Wednesday, July 3, 2024

Supreme Court Accepts Cert in Deference Case and Remands to D.C. Circuit for Consideration of Loper Bright Chevron Overruling (7/3/24)

 By order dated July 2, 2024, here, the Court ordered (p. 3):

 23-413 LISSACK, MICHAEL V. CIR
 The petition for a writ of certiorari is granted. The judgment is vacated, and the case is remanded to the United States Court of Appeals for the District of Columbia Circuit for further consideration in light of Loper Bright Enterprises v. Raimondo, 603 U. S. ___ (2024),

Loper Bright is the opinion where the Court overruled Chevron deference. See The Supreme Court Pronounces the Demise of Deference (Federal Tax Procedure Blog 6/29/24; 7/2/24), here. The prior Court of Appeals opinion in Lissack is Lissack v. Commissioner, 68 F.4th 1312, 1324, 1327 (D.C. Cir. 2023), here. The Lissack petition for writ of certiorari, here, had one of its 2 questions presented the following:

2. Whether the Court should overrule Chevron or at least clarify that where Congress acts to remove discretion from an agency, regulations promulgated thereunder should not be deferred to.
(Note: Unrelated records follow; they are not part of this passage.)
Compound; System; Theory; Remark; Result
amorphous In-Ga-O with In:Ga = 1:2; "In atom (bonded to 5 O; to 6 O without the defect; 3.98 Å from the defect) at an O vacancy holding one H (charge -1; as H on metal; the missing O was bonded to 1 In and 3 Ga; nearest metals In at 2.0 Å, Ga at 2.1 Å, Ga at 2.2 Å, Ga at 2.4 Å and Ga at 3.2 Å)"; HSE06 on r²SCAN geometries; "such values missed their lab check, which had only other elements; a learned potential made the glass; metals trap two of the electrons, and in HSE06 such forms are almost never as stable as charge +1"; quadrupole coupling C_Q of ¹¹⁵In -274 MHz
amorphous InGaZnO4 (a-InGaZnO4); "In atom (bonded to 4 O; to 5 O without the defect; 2.06 Å from the defect) at an O vacancy (charge 0; the missing O was bonded to 3 In; nearest metals In at 1.7 Å, In at 1.8 Å, In at 2.1 Å, Zn at 3.1 Å and In at 3.2 Å)"; HSE06 on r²SCAN geometries; "such values missed their lab check, which had only other elements; a learned potential made the glass"; quadrupole coupling C_Q of ¹¹⁵In 197 MHz
In-Ga-Zn oxide (amorphous, 5:1:3 metal atomic ratio); "In atom (bonded to 5 O; 3.14 Å from the defect) at an O vacancy holding two H (charge +2; as one H on metal and a hydroxyl; the missing O was bonded to 3 In and 1 Zn; nearest metals In at 2.1 Å, In at 2.1 Å, In at 2.6 Å, Zn at 2.7 Å and In at 3.6 Å)"; LAK on r²SCAN geometries; "such values missed their lab check, which had only other elements; a learned potential made the glass; includes a lasting rearrangement of the glass"; quadrupole coupling C_Q of ¹¹⁵In -202 MHz
amorphous In2O3; "In atom (bonded to 5 O; 3.67 Å from the defect) at interstitial H (charge -1; as H on metal; nearest metals In at 1.8 Å, In at 2.0 Å, In at 2.8 Å, In at 3.2 Å and In at 3.3 Å)"; HSE06 on r²SCAN geometries; "such values missed their lab check, which had only other elements; a learned potential made the glass; usually not the lowest form at this charge"; quadrupole coupling C_Q of ¹¹⁵In 130 MHz
amorphous In-Ga-Zn oxide (In:Ga:Zn = 1:1:2); "In atom (bonded to 5 O; 3.59 Å from the defect) at interstitial H (charge -1; as a hydroxyl; nearest metals Zn at 2.3 Å, Zn at 2.5 Å, Zn at 2.6 Å, In at 2.9 Å and Zn at 2.9 Å)"; LAK on r²SCAN geometries; "such values missed their lab check, which had only other elements; a learned potential made the glass; it may ionize in a larger cell; metals trap two of the electrons, and in HSE06 such forms are almost never as stable as charge +1; includes a lasting rearrangement of the glass"; quadrupole coupling C_Q of ¹¹⁵In 233 MHz
In-Ga-Zn oxide (amorphous, 2:1:3 metal atomic ratio); "In atom (bonded to 6 O; 2.54 Å from the defect) at interstitial H (charge -1; as a hydroxyl; nearest metals Ga at 2.4 Å, Zn at 2.5 Å, Zn at 2.5 Å, In at 2.5 Å and Zn at 2.6 Å)"; LAK on r²SCAN geometries; "such values missed their lab check, which had only other elements; a learned potential made the glass; it may ionize in a larger cell; metals trap two of the electrons, and in HSE06 such forms are almost never as stable as charge +1; includes a lasting rearrangement of the glass"; quadrupole coupling C_Q of ¹¹⁵In 167 MHz
In-Ga-Zn oxide (amorphous, 3:2:1 metal atomic ratio); "In atom (bonded to 4 O; to 5 O without the defect; 2.63 Å from the defect) at an O vacancy (charge 0; the missing O was bonded to 2 In, 1 Ga and 1 Zn; nearest metals Zn at 1.7 Å, Ga at 1.7 Å, In at 2.6 Å, In at 3.0 Å and In at 3.7 Å)"; HSE06 on r²SCAN geometries; "such values missed their lab check, which had only other elements; a learned potential made the glass"; quadrupole coupling C_Q of ¹¹⁵In -409 MHz
In-Ga-Zn oxide (amorphous, 2:1:1 metal atomic ratio); In atom (bonded to 5 O at 2.06 to 2.23 Å), quenched sample no. 7, free of defects; HSE06 on r²SCAN geometries; "such values missed their lab check, which had only other elements; a learned potential made the glass"; quadrupole coupling C_Q of ¹¹⁵In 162 MHz
In-Ga-Zn oxide (amorphous, 2:1:2 metal atomic ratio); "In atom (bonded to 6 O; 2.87 Å from the defect) at interstitial H (charge +1; as a hydroxyl; nearest metals In at 2.5 Å, In at 2.7 Å, In at 2.8 Å, Zn at 2.8 Å and In at 2.9 Å)"; HSE06 on r²SCAN geometries; "such values missed their lab check, which had only other elements; a learned potential made the glass; includes a lasting rearrangement of the glass"; quadrupole coupling C_Q of ¹¹⁵In 184 MHz
amorphous In-Ga-Zn oxide (In:Ga:Zn = 10:1:1); "In atom (bonded to 6 O; 2.66 Å from the defect) at an O vacancy holding two H (charge +2; as one H on metal and a hydroxyl; the missing O was bonded to 3 In; nearest metals In at 1.8 Å, In at 2.3 Å, In at 2.3 Å, In at 3.2 Å and In at 3.6 Å)"; HSE06 on r²SCAN geometries; "such values missed their lab check, which had only other elements; a learned potential made the glass"; quadrupole coupling C_Q of ¹¹⁵In 163 MHz
amorphous In-Ga oxide (In:Ga = 3:1); In atom (bonded to 5 O at 2.02 to 2.22 Å), defect-free, quenched sample 2; HSE06 on r²SCAN geometries; "such values missed their lab check, which had only other elements; a learned potential made the glass; the sign means little, as η is near 1"; quadrupole coupling C_Q of ¹¹⁵In -299 MHz
amorphous In-Ga-O with In:Ga = 1:1; "In atom (bonded to 5 O; 3.31 Å from the defect) at interstitial H (charge -1; as a hydroxyl; nearest metals In at 2.7 Å, In at 2.7 Å, Ga at 2.9 Å, In at 3.0 Å and In at 3.0 Å)"; r2SCAN meta-GGA; "such values missed their lab check, which had only other elements; a learned potential made the glass; metals trap two of the electrons, and in HSE06 such forms are almost never as stable as charge +1"; "quadrupole coupling C_Q of ¹¹⁵In 177 MHz; field-gradient asymmetry η 0.64"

Q: What does MGGAC give for the neutral Cᵢ defect in Mg₃HfPd₄ [#139] (cell size N_atoms = 32)?
A: The density of states within about 0.4 eV of the Fermi level is 0.456 states/eV per atom.

Task: estimate the PBEsol result for the Au_Co defect in TiVMoCo [#99] (site fraction 1/8).
Answer: density of states within about 0.4 eV of the Fermi level 0.988 states/eV per atom

Q: What does vdW-DF-C09 give for Zr₃Ni₄Ge₂Si₂ [#71]?
A: The density of states within about 0.4 eV of the Fermi level is 0.412 states/eV per atom.

Task: estimate the HISS result for La₈IrPt₅ [#82].
Answer: density of states within about 0.4 eV of the Fermi level 0.680 states/eV per atom

Task: estimate the PBEsol result for Nb₂CrFe₃ [#166].
Answer: density of states within about 0.4 eV of the Fermi level 1.332 states/eV per atom

Q: What does PBEsol give for Hf₄InTe₈ [#166]?
A: The density of states within about 0.4 eV of the Fermi level is 0.368 states/eV per atom.

Task: estimate the PBEsol result for Zr₂Ti₄MoN₇ [#2].
Answer: density of states within about 0.4 eV of the Fermi level 0.438 states/eV per atom

Q: What does PBEsol give for the neutral Hᵢ defect in Hf₂Ir₅Pt [#55] (cell size N_atoms = 32)?
A: The density of states within about 0.4 eV of the Fermi level is 0.533 states/eV per atom.

Q: What does HSE06 give for Ba₅Al₅Si [#187]?
A: The density of states within about 0.4 eV of the Fermi level is 0.359 states/eV per atom.

Task: estimate the AM05 result for Pd substituting for Al in MoSi2-type Au2Al [I4/mmm] (1 in 9).
Answer: density of states within about 0.4 eV of the Fermi level 0.277 states/eV per atom

Q: What does PBEsol give for MnRh₅Se₈ [#119]?
A: The density of states within about 0.4 eV of the Fermi level is 0.516 states/eV per atom, the spin polarisation near the Fermi level is 5.76 % and the largest spin moment on one atom is 3.225 μB.

Q: What does HSE06 give for the Cu_Mg defect in MgRh₃B [#5] (site fraction 1/6)?
A: The density of states within about 0.4 eV of the Fermi level is 0.512 states/eV per atom.

Task: estimate the HSE06 result for TiAgCuAl9 [P4mm].
Answer: density of states within about 0.4 eV of the Fermi level 0.328 states/eV per atom

Task: estimate the HSE06 result for CaY₂Ag₆ [#191].
Answer: density of states within about 0.4 eV of the Fermi level 0.501 states/eV per atom

Task: estimate the AM05 result for MnFe₄Co₃ [#166].
Answer: density of states within about 0.4 eV of the Fermi level 0.756 states/eV per atom, spin polarisation near the Fermi level 13.83 % and largest spin moment on one atom 2.669 μB

Task: estimate the r²SCAN+rVV10 result for Y3NbRu4 [P4/mmm].
Answer: density of states within about 0.4 eV of the Fermi level 0.470 states/eV per atom

Task: estimate the GFN1-xTB (tight binding) result for the neutral V_W defect (site 2 of 2) in NbW₂S₃Se₃ [#156] (cell size N_atoms = 36) (remark: doubtful: it relaxed to a cell whose proportions differ from the given one's by over 8%).
Answer: density of states within about 0.4 eV of the Fermi level 0.587 states/eV per atom

Q: What does HSE06 give for the Ga_Rh defect in Ti₂Rh [#139] (site fraction 1/9)?
A: The density of states within about 0.4 eV of the Fermi level is 0.406 states/eV per atom.

Task: estimate the HSE06 result for a neutral V vacancy (next to 6 N) in Ti3V2CN4 [I4mm] (50-atom cell).
Answer: density of states within about 0.4 eV of the Fermi level 0.345 states/eV per atom

Q: What does MS0 give for LaYGaAl [F-43m]?
A: The density of states within about 0.4 eV of the Fermi level is 0.449 states/eV per atom.

Q: What does HSE06 give for SrYPb₆ [#225]?
A: The density of states within about 0.4 eV of the Fermi level is 0.416 states/eV per atom.

Task: estimate the r²SCAN result for Ti4MoC4 [I4/m].
Answer: density of states within about 0.4 eV of the Fermi level 0.428 states/eV per atom

Task: estimate the optB88-vdW result for the neutral V_Pd defect in PdHF₆ [#12] (cell size N_atoms = 32).
Answer: density of states within about 0.4 eV of the Fermi level 0.844 states/eV per atom

Q: What does r²SCAN+SOC give for the Sb_Sn defect in NiAs-type SnCu (site fraction 1/16)?
A: The density of states within about 0.4 eV of the Fermi level is 0.312 states/eV per atom.

Q: What does MVS give for YbPdCu₄ [#216]?
A: The density of states within about 0.4 eV of the Fermi level is 0.274 states/eV per atom.

Task: estimate the PBEsol result for Mg₃Au₂In [#26].
Answer: density of states within about 0.4 eV of the Fermi level 0.291 states/eV per atom

Task: estimate the rev-vdW-DF2 result for the neutral Cu_Ag defect (next to 8 Ag and 4 Cu) in Ag₄Cu [#139] (cell size N_atoms = 25).
Answer: density of states within about 0.4 eV of the Fermi level 0.265 states/eV per atom

Task: estimate the r²SCAN+SOC result for the Mo_Y defect in YB₄ (yttrium tetraboride) [#127] (site fraction 1/8).
Answer: density of states within about 0.4 eV of the Fermi level 0.151 states/eV per atom

Q: What does HSE06 give for the Se_S defect (4-fold site) in TiVS₃ [#11] (site fraction 1/18)?
A: The density of states within about 0.4 eV of the Fermi level is 0.410 states/eV per atom.

Task: estimate the r²SCAN result for Ge substituting for Ga in Ti3GaCN [P-3m1] (1 in 8).
Answer: density of states within about 0.4 eV of the Fermi level 0.391 states/eV per atom

Q: What does PBEsol give for the Ga_In defect in Ag₃In [#139] (20% Ga doping) (remark: doubtful: the k-mesh, or the interpolation on it, may be too coarse)?
A: The density of states within about 0.4 eV of the Fermi level is 0.281 states/eV per atom.

Q: What does v2-sregTM give for a neutral B interstitial in NiCu2 [P-3m1] (27-atom cell)?
A: The density of states within about 0.4 eV of the Fermi level is 0.594 states/eV per atom.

That question was essentially the same as addressed in Loper Bright, hence the acceptance of cert and remand. (Note in this regard that the D.C. Circuit opinion in Lissack is cited in Justice Kagan’s dissenting opinion in Loper Bright (Kagan dissenting Slip Op. 26), but without the mention that petition for certiorari was pending:

The majority says differently, because this Court has ignored Chevron lately; all that is left of the decision is a “decaying husk with bold pretensions.” Ante, at 33. Tell that to the D. C. Circuit, the court that reviews a large share of agency interpretations, where Chevron remains alive and well. See, e.g., Lissack v. Commissioner, 68 F. 4th 1312, 1321–1322 (2023); Solar Energy Industries Assn. v. FERC, 59 F. 4th 1287, 1291–1294 (2023).
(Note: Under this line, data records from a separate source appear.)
compound; symmetry; system; measured; functional; remark; result
MgAgAuSn; F-43m; -; -; DFT (PBE); doubtful: it includes the strain energy of another functional's geometry; formation energy per atom -0.12 eV/atom
LaFe3Si2; P6/mmm; magnetic moments reversed on every other (0001) plane; -; PW91; -; magnetization M 0.00 μB/atom
delta-AuSn; P6_3/mmc; -; volume 22.35 Å³/atom (diffraction); DFT (PBE); -; volume 23.9 Å^3/atom
Ge3C; P-4m2; -; -; MACE-MPA-0 (machine-learned potential); doubtful: it relaxed to a cell whose proportions differ from the given one's by over 8%; "elastic modulus C44 45.65 GPa; Poisson's ratio from the Hill-averaged bulk and shear moduli 0.370; estimated Vickers hardness (empirical correlation) 5.654 GPa; longitudinal sound velocity v_l (polycrystalline) 5.638 km/s; transverse elastic wave velocity in the polycrystal 2.559 km/s; Θ_D (elastic) 336.1 K"
K2CaH2Br2; P4/mmm; -; -; SevenNet-0+D3(BJ) (machine-learned potential); without LO-TO splitting; highest optical phonon frequency at Γ 1227 cm-1
ordered SrHf0.5Zr0.5N2; C2/m; [100] axis strained uniaxially by +4.5%; -; HSE06@PBE; -; calculated energy gap 1.15 eV
BaSn2P2; I4/mmm; -; -; PET-MAD-S 1.6 (machine-learned potential); -; formation energy per atom -0.27 eV/atom
Ba3AsPO8; R3m; [0001] axis strained uniaxially by +1.5%; -; PET-OMat-S (machine-learned potential); -; "energy difference ΔE with respect to the unstrained lattice 1.116 meV per atom; applied uniaxial stress (σ > 0 for tension) 1.457 GPa"
SnCdSe2; -; freestanding sheet, +3% uniaxial strain along the shortest lattice vector; -; DFT (r2SCAN); -; resulting in-plane strain in the transverse direction -0.335 %
Ni (nickel); -; magnetic moments reversed on every other (001) plane; Ni (Fm-3m): volume 10.94 Å³/atom (293 K, diffraction); DFT (PBE); -; volume 10.8 Å^3/atom
SrAl2ZrO6; P4/mmm; pressure: 3 GPa; -; SevenNet-0 (machine-learned potential); -; volume 10.2 Å^3/atom
PbSi2CGe2; Cm; -; -; PET-OMAD-S (machine-learned potential); -; incompressibility 75 GPa
Au3NiSn4; P-3m1; -; -; MACE-MPA-0 (machine-learned potential); -; incompressibility 79 GPa
Ti2CdSi; I4/mmm; -; -; PET-OMAD-S (machine-learned potential); -; formation energy per atom -0.32 eV/atom
PbGe2; P-3m1; -; -; PET-OMAD-S (machine-learned potential); -; incompressibility 46 GPa
CoCu; Pm-3m; -; -; EAM (force field); without LO-TO splitting; highest optical phonon frequency at Γ 260 cm-1
Sr2SbNbO6; Pmm2; -; -; DFT (PBE); doubtful; electron effective mass 2.01 m_0
Zr6CN3; R3; (0001)-plane biaxial strain: -1.5%; -; DFT (r2SCAN); -; calculated energy gap 0.00 eV
Na3MgYSe4; P-43m; -; -; DFT (r2SCAN); -; hole effective mass (harmonic mean over directions) 1.280 m_0
RbPt2S3; R-3m; -; -; DFT (PBEsol); -; volume 24.0 Å^3/atom
HfSTe; -; freestanding sheet; -; DFT (PBE); -; vacuum work function 4.91 eV
InSc3Al2N6; Cm; -; -; DFT (PBEsol); -; hole effective mass (harmonic mean over directions) 0.486 m_0
Sr2SnNbO6; P4/mmm; -; -; MACE-MPA-0 (machine-learned potential); -; elastic modulus C44 54.70 GPa
L10 NiPt; P4/mmm; -; Ni0.5Pt0.5 (alloy, Fm-3m): saturation moment per atom 0.22 μB (average moment per atom); DFT (PBEsol); -; magnetization M 0.53 μB/atom
ordered Cd0.5Zn0.5S0.75Se0.25; P3m1; -; -; HSE06@PBE; -; calculated energy gap 2.03 eV
Ga2AlAs3; P3m1; in the unit cell of Ga2AlP3; -; DFT (LDA); -; electron effective mass 0.35 m_0
ordered Sn0.5Si0.5C; P6_3mc; -; -; DFT (PBE); without LO-TO splitting; highest optical phonon frequency at Γ 856 cm-1
Co3VPO8; C2/m; -; -; DFT (r2SCAN); -; magnetization M 0.00 μB/atom
SrCdAsBr; Pmm2; in the unit cell of SrCdAsI; -; DFT (PBEsol); -; calculated lowest direct band-gap energy E_dir 1.327 eV
ordered Sn0.75Ge0.25O2; P2; -; -; LAK; -; volume 11.3 Å^3/atom
bcc cobalt; -; -; saturation moment per atom 1.41 μB (bcc); DFT (PBEsol); -; magnetization M 1.74 μB/atom
hexagonal GeSb4Te7; P-3m1; +1% uniaxial strain along [0001], other dimensions held; GeSb4Te7 (amorphous): optical gap 0.5 eV (film, optical transmission); HSE06@PBE; doubtful: the step to a band edge, which was taken from another method's bands, may not hold here; calculated energy gap 0.34 eV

So, we may have relatively soon a Court of Appeals opinion in Lissack that may explore some of the parameters of Chevron’s overruling in Loper Bright. In the latter regard, I assume that there are many Court of Appeals cases pending where Loper Bright may be applied and, at least where time for rehearing has not expired, rehearings may be sought in cases where the Court of Appeals relied upon deference in its resolution of the cases.
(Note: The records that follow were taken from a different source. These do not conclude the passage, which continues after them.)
At the r²SCAN level, orthorhombic C4Si3Ti (space group Pmm2, orthorhombic) (+1% biaxial strain in the (001) plane) shows a static εr of 13.9.
According to PBEsol, monoclinic Br4CaLi2 (space group C2/m, monoclinic) has a static εr of 6.1.
At the LDA level, cubic Be3MgTe4 (space group P-43m, cubic) shows a static εr of 8.7.
When unstrained AlAs (zincblende, F-43m) is measured, the static permittivity is 10.1 (300 K). According to r²SCAN+D4, B3 AlAs (-1% biaxial strain in the (111) plane) has a static εr of 10.0.
According to PBEsol, rhombohedral Al3As2InP2 (space group R3m, rhombohedral) (+2% biaxial strain in the (0001) plane) has a static εr of 12.2.
According to PBEsol, monoclinic LiLu3Na2S6 (space group C2/m, monoclinic) has a static εr of 17.5.
According to PBEsol, monoclinic Ga2Na2O2SSe (space group Pm, monoclinic) (+1% biaxial strain in the (001) plane) has a static εr of 7.5.
In experiments on unstrained TiO2 (anatase, I41/amd), the static permittivity is 30. According to r²SCAN, anatase TiO2 (space group I41/amd) (+4.5% shear strain between [001] and [100]) (remark: doubtful: the differences between the cells may be largely numerical noise or rounding) has a static εr of 46.7.
According to r²SCAN, orthorhombic KLiO (space group Cmce, orthorhombic) (+0.75% shear strain between [100] and [010]) has a static εr of 9.3.
According to r²SCAN, BaAg2TiF8 (space group P2/m) (-1.5% biaxial strain in the (100) plane) has a static εr of 9.8.
At the r²SCAN level, rhombohedral Al2GaIn2N5 (space group R3m, rhombohedral) (+2% uniaxial strain along [1-100], other dimensions held) (remark: doubtful) shows a static εr of 10.7.
At the r²SCAN level, trigonal Ba2F6Zn (space group P-3m1, trigonal) (-1.5% uniaxial strain along [0001]) shows a static εr of 13.1.
According to PBEsol, monoclinic Al4As4GaInP2 (space group Cm, monoclinic) (+1% biaxial strain in the (100) plane) has a static εr of 12.6.
According to r²SCAN, InGaAlP3 (space group Cc) has a static εr of 11.2.
According to PBEsol, trigonal C4Hf2SiTi (space group P3m1, trigonal) (remark: doubtful) has a static εr of 20.8.
In the lab, GeO2 (P42/mnm) shows a static permittivity of 14.5 (single crystal, in the basal plane, infrared reflectance). At the PBEsol level, GeO2 (space group Pa-3) (remark: doubtful) shows a static εr of 19.9.
According to r²SCAN, rhombohedral Be2Mg2Se3Te (space group R3m, rhombohedral) (-2% uniaxial strain along [1-100]) has a static εr of 8.5.
According to r²SCAN, rhombohedral GaO4ScZn (space group R3m, rhombohedral) has a static εr of 14.5.
At the PBEsol level, monoclinic AsBiLu2O8 (space group C2, monoclinic) (on the lattice of Lu2BiSbO8) (remark: doubtful) shows a static εr of 18.2.
According to PBEsol, Sr2CdO3 (space group I4/mmm) (at 4 GPa) (remark: doubtful) has a static εr of 34.7.
In experiments on Ti0.5Si0.5O2 (alloy), the static permittivity is 23 (sol-gel film calcined at 600 C, 0.5 kHz to 13 MHz, approximate). At the r²SCAN level, orthorhombic O4SiTi (space group Cmmm, orthorhombic) (remark: doubtful: two programs disagree under PBEsol) shows a static εr of 61.9.
According to PBEsol, cubic IrLiSnTi (space group F-43m, cubic) (on the lattice of LiHfIrSn) has a static εr of 37.2.
According to r²SCAN, rhombohedral F6LuRh (space group R-3, rhombohedral) has a static εr of 5.7.
According to r²SCAN, rhombohedral La2MgO6Si (space group R-3, rhombohedral) has a static εr of 24.6.
At the PBEsol level, rhombohedral CdPb4STe4 (space group R-3m, rhombohedral) (remark: doubtful) shows a static εr of 130.3.
According to PBEsol, MgZn2In2O6 (space group R3m) (-2% biaxial strain in the (11-20) plane) (remark: doubtful) has a static εr of 13.2.
At the PBEsol level, TlMgScCl6 (space group P312) shows a static εr of 9.4.
At the r²SCAN level, Ca6S5Se (space group C2/m) (at 2 GPa) shows a static εr of 10.4.
According to PBEsol, monoclinic Ba2La2O2SSe2 (space group C2/m, monoclinic) has a static εr of 15.9.
According to PBEsol, orthorhombic MgO4Sc2 (space group Imma, orthorhombic) has a static εr of 13.3.
According to r²SCAN, orthorhombic ClI2Li3 (space group Imm2, orthorhombic) (-1.5% biaxial strain in the (001) plane) has a static εr of 5.0.
At the r²SCAN+D3(BJ)-ATM level, trigonal MgO6Zn5 (space group P-3m1, trigonal) (at 6 GPa) shows a static εr of 17.4.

Also, I did not previously write on the Lissack Court of Appeals decision, but did write on the Chevron aspects of the Lissack Tax Court opinion, 157 T.C. 63 (2021). Tax Court Holds that Collected Proceeds for Whistleblower Awards under § 7623(b) Do Not Include Unrelated Collections (Federal Tax Procedure Blog 8/18/21; 8/19/21), here; and The Impact of Chevron Deference is Exaggerated (Federal Tax Procedure Blog 8/19/21; 8/21/21), here.